To show that it is strictly finer, consider the point $0\times 1$ and the open interval $B=(0\times 0,0\times 2)$, which is clearly a basis element of the dictionary order topology in $ℝ\times ℝ$. It is then easy to prove that $B_s=B\cap (I\times I)=\left\{0\right\}\times (0,1]=(0\times 0,0\times 1]$ so that $B_s$ is a basis element of $T_s$. Now consider any basis element $B_d$ of $T_d$ that contains $0\times 1$ so that $B_d$ is some type of dictionary-order interval with endpoints $a\times b$ and $a^{\prime }\times b^{\prime }$, both in $I\times I$. The only way the interval can be closed above is if $a^{\prime }\times b^{\prime }=1\times 1$, in which case clearly $1\times 1\in B_d$ but $1\times 1\notin B_s$. So assume that it is open above so that $0\times 1\prec a^{\prime }\times b^{\prime }$, and hence either $0<a^{\prime }$ or $0=a^{\prime }$ and $1<b^{\prime }$. The latter case cannot be since $1$ is the largest element of $I$ and $b^{\prime }\in I$. Therefore it has to be that $0<a^{\prime }$. So let $x=(0+a^{\prime })∕2=a^{\prime }∕2$ so that $0<x<a^{\prime }$ and thus $0\times 1\prec x\times 0\prec a^{\prime }\times b^{\prime }$. From this, it follows that $x\times 0$ is in $B_d$. However, clearly $x\times 0\notin B_s$ since $0\times 1\prec x\times 0$.
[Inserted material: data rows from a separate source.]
Simulation summary

1. bare (100) face of TiN, N atom (in C9H24HfN3; bonded to 2 C and Hf, and to Ti of the surface; one of 2 alike) of the adsorbed product of the step Hf(NEtMe)4 → Hf(NEtMe)3* + NEtMe*, θ = 0.86 nm⁻²: r²SCAN on r²SCAN+rVV10 geometries (remark: the product may have lower forms; the hole is probably overscreened in this small cell) q_Bader(N) with the core hole (hole charge included) -1.22 e, adsorbate Bader electron gain in the core-hole state (overstates charge transfer) 0.63
2. neutral Na atom interacting with a neutral Xe atom in vacuum, collision treated classically, repulsive wall only, lowest state found, as a function of relative translational energy: scalar-relativistic PBE0 (remark: not checked against measurements) diffusion cross-section Q⁽¹⁾ at E = 100 eV 3.91 Å², diffusion cross-section Q⁽¹⁾ at E = 300 eV 2.26 Å², diffusion cross-section Q⁽¹⁾ at E = 1000 eV 1.13 Å²
3. clean m-HfO2(001), surface O atom (bonded to H and 2 Hf; donating an H bond to O; level with the adsorbate-free surface's top heavy atom) beside reacted acetylacetone (enol) (split into C5H7O2 (on Hf) and H (on O)), θ = 0.95 nm⁻²: r²SCAN on r²SCAN+rVV10 geometries (remark: the surface is metastable, as it has a lower form; other products may be lower) initial-state Bader charge of O (no core hole) -1.37 e, q_Bader(O) with the core hole (hole charge included) -0.83 e
4. alpha-quartz silicon(IV) oxide (P3221, #154), selenium incorporated on the oxygen sublattice, total magnetic moment 1 μB for q = -1 and 0 μB for q = -2, metastable configuration at q = -1: HISS (remark: one charge is never the lowest (negative U); this method missed its lab check) trap level Et − Ev (2-/-) 6.13 eV, trap depth Ec − Et (2-/-) 2.84 eV
5. non-crystalline In–Ga–Zn oxide with [In]:[Ga]:[Zn] = 2:1:1, Zn atom (bonded to 4 O; 3.16 Å from the defect) at an O vacancy (charge +2; the missing O was bonded to 2 In and 1 Zn; nearest metals In at 2.2 Å, Zn at 2.4 Å, In at 2.4 Å, In at 3.1 Å and Zn at 3.2 Å): r2SCAN (remark: such values missed their lab check; a learned potential made the glass) ⁶⁷Zn quadrupolar coupling constant C_Q 48.4 MHz, EFG asymmetry parameter η 0.18
6. (B, La)-codoped w-AlN with B on 8.33% and La on 8.33% of cation sites, zero stress, single Al40B4La4N48 SQS, monodomain state: r²SCAN+rVV10 (remark: not checked against measurements) elastic stiffness constant C11 308 GPa, elastic stiffness constant C12 121 GPa, elastic stiffness constant C13 117 GPa, elastic stiffness constant C33 325 GPa, elastic stiffness constant C44 94 GPa
7. gas-phase oxidative addition NbCp(CO)3 + NH3 → NbH(NH2)Cp(CO)3: transition-state theory with Eckart tunneling on r²SCAN-D4//ωB97X-D3(BJ) (remark: the same calculation in ωB97M-V missed its lab check on rates; may be far slower at low pressure) common logarithm of the high-pressure limiting rate coefficient in cm³ molecule⁻¹ s⁻¹ at 100 °C -16.4, common logarithm of the high-pressure limiting rate coefficient in cm³ molecule⁻¹ s⁻¹ at 200 °C -15.9, common logarithm of the high-pressure limiting rate coefficient in cm³ molecule⁻¹ s⁻¹ at 300 °C -15.5, common logarithm of the high-pressure limiting rate coefficient in cm³ molecule⁻¹ s⁻¹ at 400 °C -15.1
8. anatase cell of 8 TiO2 units with 1 of its titanium atoms replaced by hafnium, (001) film at +2% biaxial strain, space group P2, the ideal anatase cell's axes a ≤ b: r²SCAN+rVV10 (remark: not checked against measurements; the cell is polar, so this may be a frozen ferroelectric's response; includes local shifts around the defects) ionic polarization calculated from formal charges 1.9 μC/cm2
9. bare Ru(0001), Si atom (bonded to 4 O) of intact adsorbed Si(OEt)4, coverage 0.99 per nm²: RPBE ΔSCF on r²SCAN+rVV10 geometries (remark: not checked against measurements; the hole is probably overscreened in this small cell) core-level Si 2p3/2 binding-energy shift (relative to Si bonded to 4 O in gaseous Si(OEt)4, after adding the adsorbate-free surface's work function) 0.88 eV
10. Si-O acid hydrolysis of Si(OH)3-OH by H3O⁺(aq), 1 M etchant, 3 more waters treated explicitly, associative channel: DLPNO-CCSD(T)/CBS//B3LYP-D4 plus ωB97M-V/SMD solvation (remark: this method missed its lab check; probably too high, as the hydronium must stay beside the bond) reactant-complex free energy at 25 °C, referenced to the free reactants 33.2 kJ/mol, ΔG at 25 °C from the separated reactants to the first transition state (Si–O bond formation with hydrogen transfer) 72.2 kJ/mol, G_rel of the intermediate (adduct, 25 °C, separated reactants as reference) 64.7 kJ/mol, free energy of the second transition state (Si–O bond breaking and hydrogen transfer) with respect to the isolated reactants at 25 °C 71.3 kJ/mol, relative Gibbs energy of the post-reaction complex (25 °C, separated reactants as zero) 31.7 kJ/mol
11. zincite (zinc monoxide), chromium incorporated on the zinc sublattice, charge +2, spin 1, about C3v symmetry, nucleus: Zn with 4 O at 1.94 to 2.11 Å, 3.27 Å from the atom with the most spin, mean of 9 alike: HSE06 CQ(⁶⁷Zn) 23.9 MHz, EFG asymmetry parameter η 0.12, atomic spin population (Voronoi partitioning) 0.003 electrons, s-orbital spin population in the atom's PAW sphere 0.001 electrons, net p-electron spin within the atom's projector augmented-wave sphere 0.002 electrons
12. PtCaAs (I41md, #109), structure optimized with r2SCAN: LAK + Boltzmann transport with a constant mean free path (remark: the same calculation in r2SCAN missed its lab check; a component's sign depends on the scattering that is assumed; so anisotropic that a polycrystal's value can lie far from the mean) ordinary Hall effect (OHE) coefficient in a weak a-axis magnetic field at 295 K (negative for electrons) 4.70 ×10⁻¹⁰ m³/C, ordinary Hall coefficient R0 in the low-field limit (T = 295 K, H ∥ c, negative for electrons) 1.51 ×10⁻¹⁰ m³/C, direction-averaged ordinary low-field Hall coefficient RH at 295 K (negative for electrons) 3.64 ×10⁻¹⁰ m³/C
13. the Zr adatom on Si-terminated C49 ZrSi2(021), ideal cut: r2SCAN (remark: not checked against measurements; a lower form of the defect may exist; uses lower magnetic states in which it wasn't relaxed; another, rearranged cut of this plane is lower; this ideal face wouldn't be stable in equilibrium) Vineyard hopping prefactor ν, [100] direction 12 THz, magnitude of the imaginary frequency at the saddle point, along [100] 2.3 THz
14. a free-standing (0001) film of 4 cation layers cut from hexagonal (P-3m1) La2O3, indexed on a 3.9 × 3.9 × 6.1 Å cell, at +2% biaxial strain, bare: one-shot HSE06 on r²SCAN+rVV10 orbitals and geometries (remark: not checked against measurements; the k-mesh can miss a band edge) electron affinity from the bulk CBM, averaged over both surfaces 0.65 eV
15. cubic aluminium antimonide, magnesium interstitial: DD-RSH-CAM (remark: the guest may have taken a host atom's site) nearest-neighbour Mg–Sb distance, charge state 0 2.64 Å
16. wolfram (Im-3m, #229), slip by 1/2[1-11] on the (110) plane, stretched by 3% perpendicular to the plane, with the work term for that constant stress included: r2SCAN (remark: not checked against measurements) unstable SFE with out-of-plane relaxation only 1658 mJ/m², fractional slip displacement at the energy maximum, relaxed only along the plane normal 0.5, maximum restoring stress, relaxation along the plane normal only 19.38 GPa
17. ZrO2 (polar orthorhombic, Pca2_1) co-doped with Al on 6.25% and Si on 3.12% of cation sites, with charge-compensating vacancies on 1.56% of the O sublattice, zero external stress, random alloy modelled by one Zr29Al2SiO63 SQS: HSE06 (remark: not checked against measurements; the polar phase is strongly distorted) mean high-frequency relative permittivity 4.54
18. gaseous Pt(acac)⁻, triplet, anion of: (acetylacetonato)platinum: ωB97X-D3(BJ) zero-point energy 3.037 eV
19. C on B's site beside C on N's site in free-standing monolayer h-BN: rev-vdW-DF2 (remark: such values missed their lab check) trap level Et − Ev (0/+) -0.43 eV, (+1/0) transition level referenced to vacuum -6.40 eV
20. gaseous Zr(NMe2)3⁻, singlet, anion of: tris(dimethylamido)zirconium: ωB97X-D3(BJ) (remark: more diffuse functions might bind the anion more) zero-point energy 6.594 eV
21. reaction Rh(acac)(cod)* → Rh(cod)* + acac* on Rh(111) precovered with 0.6 acac per nm², 1.57 nm² cell, acac: acetylacetonate, cod: 1,5-cyclooctadiene: RPBE//rev-vdW-DF2 (remark: DFT didn't follow the whole path; the clean surface's value is doubtful) change in transition-state energy from the clean surface, with both energies relative to the gas 0.30 eV
22. a-InGaZnO4 (6.9 OH/nm²), surface O atom (bonded to Ga and In, and to C of the adsorbate; 2.6 Å below the adsorbate-free surface's top heavy atom) beside intact adsorbed CO, θ = 0.86 nm⁻²: PBEsol ΔSCF on r²SCAN+rVV10 geometries (remark: its lab check passed, but had no case like this; one small patch, and a learned potential made the glass; the surface is metastable, as it has a lower form; at best metastable, as a reacted form is lower; a bond of the surface opens) O 1s core-electron binding energy (CEBE) from the adsorbate-free substrate's vacuum level on a scale anchored to one measured line 536.71 eV, binding energy offset of the oxygen 1s photoemission peak from the substrate's own peak 2.07 eV
23. alpha-Al2O3 (R-3c), Mg on Al's site, charge -1, no free-carrier scattering, 1e20 defects/cm³, averaged over directions: HSE06 (partly with r²SCAN force constants) + T-matrix and Boltzmann transport (remark: the same calculation in r2SCAN missed its lab check on dopants that give free carriers; the defect's scattering is probably a little low) LTC at 300 K with the defect modelled solely by changes in interatomic force constants 35.9 W/(m·K)
24. reactant complex of the gas-phase reaction Ru(C2H5)Cp(CO)2 + SiF(OSiH3)3 → RuCpF(CO)2 + Si(OSiH3)3(CH2CH3), singlet; second reactant: a molecular model of a fluoride; surface modeled: silica: ωB97X-D3(BJ) r(Si–C) for the bond made in the reaction 4.13 Å, Si-C MBO (bond formed on reaction) 0.00
25. copper dialuminide (I4/mcm, #140), random substitution of aluminum by copper, 4% of Al sites, equivalent to 2.9 per 100 total lattice sites: r²SCAN on PBEsol geometries DOS at EF 0.34 states/(eV atom)
26. *AlClI → *AlCl + *I on the Al/Co-terminated CoAl(110) facet: harmonic transition-state theory on r²SCAN+rVV10//rev-vdW-DF2 (remark: the same calculation in rev-vdW-DF2 missed its lab check on barriers; a bond is so stretched that an adsorbate may be little more than its pieces; the slab's lower magnetic state isn't used) log10 k_fwd (s⁻¹) at 200 °C 10.5, log10 k_fwd (s⁻¹) at 300 °C 10.9, log10 k_fwd (s⁻¹) at 400 °C 11.1
27. Si(001)-(2×1):H, neutral S atom on Si's site, 2.36 nm² supercell: r²SCAN+rVV10 (remark: this method missed its lab check) layer-9-to-layer-3 segregation energy, inter-row position, negative values favour segregation 0.16 eV, segregation energy from the ninth to the fourth atomic layer (between the dimer rows), negative if favourable 0.09 eV, segregation energy from layer 9 to layer 4 (beneath a dimer row), negative if favorable 0.03 eV, segregation energy from the ninth to the sixth atomic layer, negative if favourable -0.01 eV, segregation energy from the ninth atomic layer to the top atomic layer, with that site's H gone to the gas as ½ H2 (negative if favourable) -1.24 eV
28. the reaction CH3C(CH2)CH2* → CH3C(CH)CH2* + H* on Al/Ni-terminated NiAl(110): harmonic transition-state theory on rev-vdW-DF2 (remark: this method missed its lab check on barriers) log10 k_fwd (s⁻¹) at 200 °C 5.4, log10 k_fwd (s⁻¹) at 300 °C 6.6, log10 k_fwd (s⁻¹) at 400 °C 7.4, log10 of the backward rate constant in site⁻¹ s⁻¹ at 300 °C and unit coverages 6.9
29. ruthenium monosilicide (Pm-3m, #221), anti-site disordering, chemical long-range order 0.91 on a scale from 0 for random to 1 for ordered, stationary atoms, mean over directions: PBEsol + Kubo-Greenwood (remark: not checked against measurements) ρ_res 113 μΩ-cm
30. gaseous SiF3O, name: trifluorosiloxy radical: B2GP-PLYP-D3(BJ)//ωB97X-D3(BJ) (remark: not checked against measurements) IP_vert 13.74 eV, vertical first electron affinity 3.69 eV, adiabatic electron affinity EA_ad 4.43 eV, first VDE of the corresponding monoanion 5.21 eV
31. D019 Al3Y(0001) with one adsorbed C atom per cell, surface area per cell: 137 Å²: r2SCAN mean Al-C bond length at the interface with the substrate, added-atom bonds only 1.97 Å, mean Y-C bond length at the interface with the substrate, added-atom bonds only 2.48 Å
32. alpha-trisilicon tetranitride (P31c, #159), titanium incorporated on the silicon sublattice, at the 6c position, 4 × N at ⟨d⟩ = 1.74 Å, Δμ = 0 for every species exchanged, relative to its elemental phase: r²SCAN with HSE06 band edges (remark: not checked against measurements) energy of defect formation with the Fermi level at the gap centre -0.03 eV, favoured charge state with the Fermi energy at the middle of the band gap 0.00 e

Hence, in any case, we have shown that, while they both contain $0\times 1$, $B_d$ cannot be a subset of $B_s$. Since $B_d$ was an arbitrary basis element, this shows that $T_d$ is not finer than $T_s$ by the negation of Lemma 13.3. This shows the desired result that $T_s$ is strictly finer than $T_d$. □